Since picking up a camera in the 1970s, Roger Durfee has made thousands of photographs of railroad operations in Akron.
Singling out 50 of his top images would be challenge enough but imagine having to choose the top photo.
Roger hasn’t yet taken the Farkas challenge of naming his favorite or best image of railroading in Akron, so I am taking the liberty of nominating one on his behalf.
It was made last December and it is one of those images that tells a story about past and present at the same time. More often than not with railroading, those stories focus on loss but sometimes there is redemption even if it is a token effort.

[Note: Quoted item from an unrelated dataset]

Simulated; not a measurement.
{"material": "Zr₂Si on AlP(001)", "family": "metallic compounds on III–V and II–VI semiconductors", "design": {"semiconductor": "AlP", "face": "(001)", "contact": "Zr2Si"}, "name": "Zr₂Si on AlP(001)", "semiconductor": "AlP", "semiconductor_face": "(001)", "contact": "Zr2Si", "contact_structure": "relaxed from COD 2310931", "contact_space_group": "I4/mcm", "spin": "none, so any magnetic order is left out", "terminating_element": null, "segregated_element": null, "method": "Periodic cells of alternating semiconductor and contact, each with two interfaces and its own orientation of the contact, which takes the strain. The learned potential PET-MAD chose each cell's endings and arrangement. Our DFT code then relaxed all but the semiconductor's middle in r²SCAN (PAW, 480 eV). A barrier joins r²SCAN's Fermi level to the bulk's HSE06 band edges through the electrostatic potential in that middle, with spin–orbit coupling in the valence edge. It and the interface energy are means of the cell's two interfaces. The interface energy is against the bulk semiconductor and the strained contact, whose strain energy is the learned potential's, at the chemical potentials given, which are in the middle of any range that is left free, and against the pure element for any added atoms. That with no reservoir has each cell at the potentials that favour it least, of those that the two crystals allow. A relaxation has settled once its forces are under 0.12 eV/Å and the next step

The photograph shows Norfolk Southern No. 1074, the Lackawanna heritage unit, on the point of a westbound CSX train passing the site of the former Erie Lackawanna and Erie Railroad yard in downtown Akron.
The EL locomotive livery was based largely on that of the Delaware, Lackawanna & Western, which merged with the Erie in October 1960 to create the EL.

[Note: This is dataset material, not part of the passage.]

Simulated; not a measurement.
{"formula": "CaBi3O6", "space_group": "R-3", "property": "surface energy and work function", "of": {"face": "(3 -2 -1 2)", "terminations": ["Bi, with O (out of 3 O) at 0.99 Å, O (out of 3 O) at 1.19 Å, O at 1.53 Å, O at 1.79 Å and Bi at 2.18 Å beneath it as cut", "Bi, with O at 0.34 Å, 2 O (out of 3 O) at 0.70 Å, 2 O (out of 3 O) at 1.01 Å, O at 1.30 Å, O at 1.38 Å, O at 1.55 Å, Bi at 1.71 Å and Ca2Bi2 at 2.26 Å beneath it as cut"]}, "method": {"name": "r²SCAN on a slab", "program": "dft"}, "notes": ["The cut isn't flat, but goes round some atoms.", "The slab's two sides differ, so its energy and stress are their means, and any pair of numbers is in the order of the terminations.", "The slab is bare and stoichiometric. A learned potential (PET-OMat) chose its cut and starting positions, from which r²SCAN relaxed it, with its middle held.", "The values leave out spin–orbit coupling."], "caution": "Some of these results are doubtful; see the notes after them.", "structure": {"cell": {"a": 9.705, "c": 11.803}, "sites": [["Ca", "3a", 0, 0, 0], ["Ca", "3b", 0, 0, 0.5], ["Bi", "18f", 0.0282, 0.2637, 0.2153], ["O", "18f", -0.0282, 0.2011, 0.4008], ["O", "18f", 0.0395, 0.1889, 0.8619]], "relaxed_in": "r²SCAN", "starting_structure": "a calculated one from the Alexandria database", "slab": {"atoms": 80, "thickness_A": 11.2, "surface_cell": {"a": 9.66, "b": 11.88, "gamma": 89.8}}}, "values": {"mean_surface_energy_J_per_m2": null, "work_function_eV": null}, "ground_state": {"method": "r²SCAN", "program": "dft", "energy_above_hull_meV_per_atom": 93, "magnetic_order": "none"}, "notes_on_the_results": {"notes": ["More than 3.5 Å below the face, neighbouring atoms move 0.8 Å against each other as the slab relaxes, so it may no longer be a piece of this crystal. So its figures are unreliable, and none is given as a value.", "The cut breaks 10.5 Bi–O (2.19 to 2.49 Å) and 3.5 Ca–O (2.34 to 2.41 Å) bonds per nm², besides 3.5 Bi–O (2.88 Å) contacts, for the two new faces together.", "The remaining notes are on the crystal's structure and ground state.", "By the formula's charges, its Bi has a partly filled s shell, so in the real crystal those ions may split into two valences and open a gap. In our tests BaBiO₃, SrBiO₃ and BiO₂ were metals with one Bi site, but had gaps in lower forms with two."], "on_the_method": {"known_error": "None applies, since it gives no value."}}, "run_times": {"this_property": ["The learned potential PET-OMat, first guess at the structure, which DFT may not use (20 atoms): 11 s on 4 vCPUs (AMD EPYC).", "The learned potential PET-OMat, screening and relaxations of candidate slabs, 4 runs (at most 112 atoms): from 89 s (1 face) to 8.0 min (13 faces) on 16 vCPUs, summing to 13 min.", "r²SCAN relaxation in a fixed cell, 5 runs (80 atoms, 16 k-points, cell with vacuum): from 3.5 min (9 steps) to 10 min (18 steps) on 16 vCPUs (AMD EPYC), summing to 30 min.", "r²SCAN single point, 8 runs: from 57 s (20 atoms, 720 k-points) to 3.8 min (80 atoms, 30 k-points, cell with vacuum) on 16 vCPUs (AMD EPYC), summing to 17 min.", "r²SCAN single point with band energies, 3 runs (80 atoms, 30 k-points, bands at 14 k-points, cell with vacuum): 3.1 to 4.5 min each on 16 vCPUs (AMD EPYC), summing to 11 min.", "Together these used 19 vCPU-hours.", "These runs were for 5 cuts of its faces together."]}}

The EL wasn’t the only railroad in Akron nor was it the busiest. Yet it played a major role in meeting the city’s transportation needs throughout its nearly 16-year existence as had its predecessor the Erie.
There are few traces left in Akron of either EL or the Erie. In fact, NS 1074 is not even riding over former Erie or EL tracks. It is on the former Baltimore & Ohio.
The site of the former Erie/EL yard in Akron how houses an Akron Metro transfer station and wide expanses of what was once railroad property are a grass field. The road to the left of the train is where the EL/Erie mainline once ran.
For one moment last year the memories of the EL in Akron were brought back to life with the passage of this CSX train. The train represented Akron of the present where more often than not CSX trains just pass through town without stopping. NS 1974 is a nod to the past of what railroading in Akron used to be.
That alone would be enough to favor this photograph for Roger’s contribution to the Farkas challenge, but there is another reason to select this image.
The EL wasn’t just another railroad to Roger. He has written extensively about how his passion for the EL, which he was just getting to know when it was taken away.
Some EL employees befriended Roger when they saw him hanging around and he has credited that with playing a role in motivating him to seek out a railroad career.
At this point, I’ll let Roger speak for himself about this image. He wrote in the post that accompanied the photograph when it was posted last year to the ARRC blog: “I’d like to think maybe the ghosts of the EL were pacing this train as it rolled west, mere inches from where the EL once was.
“Regardless, it brought a bittersweet smile to my face. For one fleeting moment I was close to home. Truth be told, that photo probably had more meaning to me than any other one I’ve taken this year.”